Observation Date: 01/18/2019
Stayed the weekend at Yurtski, lapped slopes below Morrell Mt Lookout.
1/18 – 1/20: 20+ cm new snow and actively snowing upon arrival at the yurt Friday. Sun never came out all weekend and it snowed on and off (at times heavily) Friday, Saturday, and Sunday. Temps in the upper 20F to Low 30F. Visibility was poor for most of the weekend. Sunday the clouds lifted enough to see prominent cornices formed on East side of the ridge.
1/18: Calm on Friday.
1/19: Saturday the wind picked up and we observed lots of new snow blowing and drifting above 7000′ – wind out of the west, loading up east facing slopes. We found small wind slabs just below the ridge on East facing slopes. Wind drifts filled in parts of our skin track near the lookout tower and drifted in the access road just uphill of the Alpine Yurt.
1/20: Wind was blowing again but out of the East. We observed snow being transported from East facing slopes to West facing slopes at the lookout tower (7800′).
New Snow: 12+”
We did not see any avalanche activity. We did observe small wind slabs forming just off the ridge below the Morrell Mt. lookout tower on east facing slopes. Snow depth was variable with SE facing slopes approximately 100cm deep and more sheltered E/NE facing slopes closer to 120 cm. New snow fell on a melt/freeze crust on SE slopes and was reactive (ECTP 20) in pits – unreactive in pits that lacked this crust. In shallower spots, there is a density change mid snowpack that failed w/o propagation (ECTN 22). This layer also took quite a bit of force for it to fail (w/o propagation) in deeper snowpack.
Shallow spots in the snowpack had approxomately 20cm of large grain depth hoar that failed with moderate force – we did not get this layer to propagate.
Overall snowpack structure is pretty rotten in shallow spots – moderately better where the snow was deeper and didn’t have the melt/freeze crust. The wind was actively transporting snow Saturday and Sunday and loading east and west facing slopes.

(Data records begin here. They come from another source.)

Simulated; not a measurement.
{"property": "how strain changes a point defect's energies", "host": "orthorhombic NiSi", "formula": "NiSi", "defect": "Hf on a site of Ni", "symbol": "Hf_Ni", "method": "Plane-wave PAW DFT, in a supercell of 96 sites with 4×4×4 k-points, Methfessel–Paxton smearing of 0.2 eV and the defect's own symmetry, at 0 K and without vibrations, dispersion or spin–orbit coupling. It started on that site and was rattled and relaxed, and no other site was searched. PBEsol relaxed the atoms to 0.005 eV/Å without strain, and to 0.01 at each strain of the series. r²SCAN and RPBE each moved the atoms again, without strain. Each method has its own lattice and elastic constants, and its cutoff's middle is 390 eV in PBEsol, 570 eV in r²SCAN and 390 eV in RPBE. Each relaxed cell was searched for lower electronic states of that symmetry. A strained one starts from the unstrained structure and magnetic order, so another form may come lower under strain. Dipoles come from the stress less the perfect supercell's, averaged over the defect's own symmetry.", "known_error": "On about 4×4×4 k-points the main method (PBEsol, or RPBE in Fe, Co and Ni) missed 63 measured volumes of solutes and vacancies in elemental metals by just over 25% of their mean size on average, with every clear sign right, which narrowly fails a mark that was set beforehand. It was worst in iron and for both vacancies that were checked, whose contractions came out about twice the measured ones. No compound was checked. The series' departures from straight lines depend on the k-mesh, and are unsure.", "definitions": "Strain and stress are positive in tension. The conventional cell's a lies along x and its b in the plane of x and y, and tensors are listed as xx, yy, zz, yz, xz and xy. The elastic dipole is minus the formation energy's slope in the strain, with the atoms' chemical potentials fixed. The relaxation volume is that energy's slope in the pressure, where 1 Å³ is 6.24 meV/GPa. It's the crystal's change of volume at a fixed number of sites. Under biaxial strain the crystal is a film on the named plane with a free face, and under uniaxial stress a bar along the named direction with free sides, both by linear elasticity.", "notes": [], "host_crystal": {"space_group": "Pnma", "a_b_c_Å": {"PBEsol": [5.099, 3.359, 5.511], "r²SCAN": [5.111, 3.345, 5.568], "RPBE": [5.213, 3.378, 5.667]}, "volume_per_atom_Å3": {"PBEsol": 11.8, "r²SCAN": 11.9, "RPBE": 12.48}, "bulk_modulus_GPa": {"PBEsol": 182, "r²SCAN": 179, "RPBE": 156}, "elastic_constants_in_PBEsol_GPa": {"C11": 294, "C12": 178, "C13": 100, "C22": 244, "C23": 165, "C33": 246, "C44": 119, "C55": 142, "C66": 141}}, "structure_in_PBEsol": {"point_group_within_0.04_Å": "m", "in_words": "One Hf has 6 Si at 2.50 to 2.64 Å and 3 Ni at 2.59 to 2.62 Å, and lies 0.30 Å from a site of Ni, which in the perfect crystal has 6 neighbours at a mean 2.33 Å.", "nearest_atoms_Å": ["Hf 0.00 0.00 0.00", "Si -2.03 0.00 -1.46", "Si 1.63 1.91 -0.35", "Si 1.63 -1.91 -0.35", "Ni 2.42 0.00 0.91", "Si -1.13 -1.66 1.62", "Si -1.13 1.66 1.62", "Si 0.70 0.00 2.54", "Ni -0.23 1.79 -1.90", "Ni -0.23 -1.79 -1.90"]}, "Bader_charges_and_volumes_in_PBEsol": "Hf +1.21 e and 12.7 Å³; the perfect host's Ni -0.57 e and 12.2 Å³; the perfect host's Si +0.57 e and 11.4 Å³", "elastic_dipole_eV": {"PBEsol": [16.2, 16.7, 16.8, 0.0, 1.3, 0.0], "r²SCAN": [16.6, 16.9, 18.0, 0.0, 1.1, 0.0], "RPBE": [14.8, 14.8, 16.3, 0.0, 1.0, 0.0]}, "relaxation_volume_Å3": {"PBEsol": 14.6, "r²SCAN": 15.5, "RPBE": 15.9}, "slopes_of_the_formation_energy": {"meV_per_%_of_biaxial_strain": {"(0 0 1)": {"PBEsol": -147, "r²SCAN": -157, "RPBE": -134}}, "meV_per_%_of_strain_under_uniaxial_stress": {"[1 0 0]": {"PBEsol": -48, "r²SCAN": -51, "RPBE": -44}}}, "agreement_of_the_methods": "Each of the defect's volumes and slopes has 3 methods. Of the 3 that aren't close to zero, they agree on every sign, and their range is a median 15% of the largest size.", "series_in_PBEsol": {"hydrostatic_pressure": {"volume_change_%": [-1.5, 0.0, 1.5], "pressure_GPa": [2.82, 0.0, -2.63], "defect": {"change_in_formation_energy_meV": [252, 0, -245], "mean_distance_from_Hf_to_its_6_nearest_Si_Å": [2.549, 2.561, 2.573]}}, "biaxial_strain_on_(0 0 1)": {"strain_%": [-2.0, -1.0, 0.0, 1.0, 2.0], "stress_GPa": [-6.68, -3.2, 0.0, 2.91, 5.59], "volume_change_per_unit_strain": 0.92, "defect": {"change_in_formation_energy_meV": [255, 138, 0, -153, -311], "mean_distance_from_Hf_to_its_6_nearest_Si_Å": [2.54, 2.55, 2.561, 2.572, 2.583]}}, "uniaxial_stress_along_[1 0 0]": {"strain_%": [-1.0, 0.0, 1.0], "stress_GPa": [-1.74, 0.0, 1.46], "volume_change_per_unit_strain": 0.32, "defect": {"change_in_formation_energy_meV": [50, 0, -50], "mean_distance_from_Hf_to_its_6_nearest_Si_Å": [2.561, 2.561, 2.561]}}}, "run_times": ["PBEsol relaxation, in the DFT code (96 atoms): 26 s on 32 vCPUs (Intel Xeon).", "PBEsol relaxation and search for lower states of the perfect supercell, in the DFT code (96 atoms): 40 s on 32 vCPUs (AMD EPYC).", "PBEsol relaxation and search for lower states, in the DFT code (96 atoms): 235 s on 32 vCPUs (Intel Xeon).", "PBEsol relaxations and searches for lower states under strain of the perfect supercell, in the DFT code, 3 runs (96 atoms): 86 to 167 s each on 32 vCPUs (AMD EPYC).", "PBEsol relaxations and searches for lower states under strain, in the DFT code, 3 runs (96 atoms): 381 to 2,625 s each on 32 vCPUs (AMD EPYC, Intel Xeon).", "r²SCAN relaxation and search for lower states of the perfect supercell, in the DFT code (96 atoms): 93 s on 32 vCPUs (AMD EPYC).", "r²SCAN relaxation and search for lower states, in the DFT code (96 atoms): 373 s on 32 vCPUs (AMD EPYC).", "RPBE relaxation and search for lower states of the perfect supercell, in the DFT code (96 atoms): 44 s on 32 vCPUs (AMD EPYC).", "RPBE relaxation and search for lower states, in the DFT code (96 atoms): 202 s on 32 vCPUs (AMD EPYC)."]}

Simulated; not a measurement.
{"formula": "Rb2Na3CuAs2", "space_group": "P6_3/mmc", "property": "refractive index and optical absorption", "method": {"name": "r²SCAN+rVV10 by independent particles, moved to HSE06's gap, without excitons, local fields, phonons or spin–orbit coupling", "program": "dft", "known_error": "In our tests on 54 crystals with direct gaps over 1.2 eV, it missed the refractive index measured below the gap by 3% on average, while Abbe numbers were about a quarter too high, and absorption near the edge was often only half the measured."}, "notes": ["The onsets share the error of HSE06's gap. In our tests on 80 compounds of Cu or Ag, HSE06 missed the measured gap by 0.35 eV on average, and was usually too narrow."], "caution": "Some of these results are doubtful; see the notes after them.", "values": {"refractive_index_at_long_wavelengths": 2.54, "electronic_permittivity": 6.47, "refractive_index_at_589_nm": 3.28, "refractive_index_at_589_nm_by_polarisation": {"across c": 2.68, "along c": 4.24}, "birefringence_at_long_wavelengths": 0.443, "birefringence_at_589_nm": 1.555, "abbe_number": null, "onset_of_direct_absorption_at_1_per_μm_eV": 1.48, "onset_above_band_gap_eV": 0.65, "onset_of_direct_absorption_at_10_per_μm_eV": 2.19, "efficiency_of_an_ideal_solar_cell_0.5_μm_thick_by_direct_absorption_percent": 17.6}, "structure": {"cell": {"a": 5.208, "c": 19.663}, "sites": [["Rb", "4f", "1/3", "2/3", 0.0521], ["Na", "2c", "1/3", "2/3", 0.25], ["Na", "4e", 0, 0, 0.1609], ["Cu", "2d", "1/3", "2/3", 0.75], ["As", "4f", "1/3", "2/3", 0.6349]], "relaxed_in": "r²SCAN+rVV10", "starting_structure": "a calculated one, made by putting other elements into a structure from the Materials Project or the Crystallography Open Database and relaxing it with the learned potential PET-OMat"}, "ground_state": {"method": "r²SCAN+rVV10", "program": "dft", "energy_above_hull_meV_per_atom": 40, "magnetic_order": "none"}, "notes_on_the_results": {"notes": ["Every transition is moved up by 0.31 eV, which makes the least direct gap 0.83 eV, as in HSE06. That is also its band gap.", "The transition across r²SCAN+rVV10's least direct gap, at Γ, is forbidden or nearly so: its Kane energy 2|p|²/m is under 0.01 eV. The first transition at that point whose mean Kane energy is 1 eV or more lies 0.97 eV higher.", "Direct absorption that is under 1 per μm, but can still matter in a thick piece, begins at the least direct gap of 0.83 eV.", "Some polarisation reaches 1 per μm at 1.40 eV, and at 1.66 eV all of them do, a spread of 0.26 eV. By axis, it is first reached at 1.40 eV across c and 1.66 eV along c.", "Up to 8 eV, the mean ε₂, smoothed by 0.1 eV, has peaks of 7.0 at 2.4 eV, 9.6 at 3.8 eV and 8.4 at 4.8 eV.", "Light of 589 nm lies above the direct gap, so the index there is the real part of a complex one, which we haven't tested and which can change fast with the wavelength. The mean index doesn't rise from 656 nm to 486, where it is 3.08 and 2.87, so it has no Abbe number.", "Sunlight (AM1.5G) offers 52.9 mA/cm² above the band gap of 0.83 eV, of which a film 500 nm thick on a mirror, with no reflection at its front, absorbs 35.7. With only the radiative loss of a perfect absorber with that gap, a film's efficiency would be 17.6%.", "Spin–orbit coupling, which is left out, narrows the band gap by 0.07 eV, and may move the onsets by as much.", "The remaining notes are on the crystal's structure and ground state.", "At its size, the gap in r²SCAN+rVV10 is typically 20 to 40% too narrow, by our tests, and can be under half the real one."]}, "run_times": {"this_property": ["HSE06 single point with band energies (16 atoms, 50 k-points, bands at 2 k-points): 59 s on 16 vCPUs (Intel Xeon).", "r²SCAN+rVV10 single point with independent-particle optics (16 atoms, 98 k-points, 176 bands, k·p interpolation between the k-points): 2.6 min on 4 vCPUs (Intel Xeon).", "r²SCAN+rVV10 single point with independent-particle optics (16 atoms, 98 k-points, 1 k-point for the optics, 26 empty bands): 78 s on 4 vCPUs (Intel Xeon).", "Together these used 31 vCPU-minutes."]}}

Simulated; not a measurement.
{"formula": "FrTl4Cl5", "space_group": "Immm", "property": "refractive index and optical absorption", "method": {"name": "r²SCAN+rVV10 by independent particles, moved to HSE06's gap, without excitons, local fields, phonons or spin–orbit coupling", "program": "dft", "known_error": "In our tests on 54 crystals with direct gaps over 1.2 eV, it missed the refractive index measured below the gap by 3% on average, while Abbe numbers were about a quarter too high, and absorption near the edge was often only half the measured."}, "notes": ["If p, d or f levels of Tl form a band edge, spin–orbit coupling mixes them, which can shrink the spread between polarisations.", "The onsets share the error of HSE06's gap. In our tests on ten halides of Tl or Pb, HSE06 without spin–orbit coupling missed the measured gap by 0.3 eV on average, either way.", "In our tests on five halides of Tl or Pb, HSE06's gap with the coupling was 0.4 to 1.0 eV narrower than the measured one.", "Coordinates of k are in the reciprocal axes of the conventional cell.", "The remaining notes are on the crystal's structure and ground state.", "Nearly all the compounds of Fr from which the hull is built are copies of like elements' compounds, so a missing competing phase is likelier than usual.", "Without spin–orbit coupling, the gap in r²SCAN+rVV10 of a halide of Tl or Pb is typically about 10% too narrow.", "With spin–orbit coupling a gap in r²SCAN+rVV10 is usually too narrow, so it needn't be nearer the real one than the gap without."], "caution": "Some of these results are doubtful; see the notes after them.", "values": {"refractive_index_at_long_wavelengths": 1.97, "electronic_permittivity": 3.89, "refractive_index_at_589_nm": 2.04, "refractive_index_at_589_nm_by_polarisation": {"along a": 2.05, "along b": 2.03, "along c": 2.04}, "birefringence_at_long_wavelengths": 0.021, "birefringence_at_589_nm": 0.022, "abbe_number": 18, "onset_of_direct_absorption_at_1_per_μm_eV": 3.67, "onset_above_band_gap_eV": 0.1, "onset_of_direct_absorption_at_10_per_μm_eV": 4.25, "direct_absorption_at_589_nm_per_μm": 0, "efficiency_of_an_ideal_solar_cell_0.5_μm_thick_by_direct_absorption_percent": 0.6}, "structure": {"cell": {"a": 4.566, "b": 6.54, "c": 23.036}, "sites": [["Fr", "2a", 0, 0, 0], ["Tl", "4i", 0, 0, 0.207], ["Tl", "4i", 0, 0, 0.3984], ["Cl", "2d", 0.5, 0, 0.5], ["Cl", "4j", 0.5, 0, 0.1146], ["Cl", "4j", 0.5, 0, 0.3061]], "relaxed_in": "r²SCAN+rVV10", "starting_structure": "a guess, made by putting other elements into another crystal's structure, with its cell estimated from like compounds, by learned potentials and a fit to DFT's volumes"}, "ground_state": {"method": "r²SCAN+rVV10", "program": "dft", "energy_above_hull_meV_per_atom": 52, "magnetic_order": "none"}, "notes_on_the_results": {"notes": ["Every transition is moved up by 0.54 eV, which makes the least direct gap 3.63 eV, as in HSE06. The band gap in HSE06 is 3.57 eV, and without phonons nothing is absorbed between the two.", "The transition across r²SCAN+rVV10's least direct gap, at a point near k = (0, 0.46, 1), is allowed: its Kane energy 2|p|²/m is 1.03 eV, as a mean over polarisations (0.00 along a, 0.00 along b and 3.1 along c).", "Some polarisation reaches 1 per μm at 3.64 eV, and at 3.73 eV all of them do, a spread of 0.09 eV. By axis, it is first reached at 3.68 eV along a, 3.73 eV along b and 3.64 eV along c.", "Up to 11 eV, the mean ε₂, smoothed by 0.1 eV, has peaks of 6.8 at 6.5 eV and 3.8 at 7.9 eV.", "Spin–orbit coupling, which is left out, narrows the least direct gap by 0.23 eV, and may move the onsets by as much."]}, "run_times": {"this_property": ["HSE06 single point with band energies (10 atoms, 15 k-points, bands at 8 k-points): 8 s on 16 vCPUs (AMD EPYC).", "r²SCAN+rVV10 single point with independent-particle optics, 2 runs (10 atoms, 64 k-points): 51 s (1 k-point for the optics, 25 empty bands) and 4.9 min (60 empty bands, k·p interpolation between the k-points) on 4 vCPUs (Intel Xeon).", "Together these used 25 vCPU-minutes."]}}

With the increase in wind, over a foot of new snow adding weight to the snowpack, variable snowpack depth, and rotten structure; things are pretty spooky out there. We intentionally avoided SE and S facing slopes, start zones, runouts, and terrain adjacent to this suspect terrain. We stayed entirely on E/NE facing slopes with a deeper snowpack all weekend and skied slope angles 30-32 degrees. We found great powder skiing in low angle trees.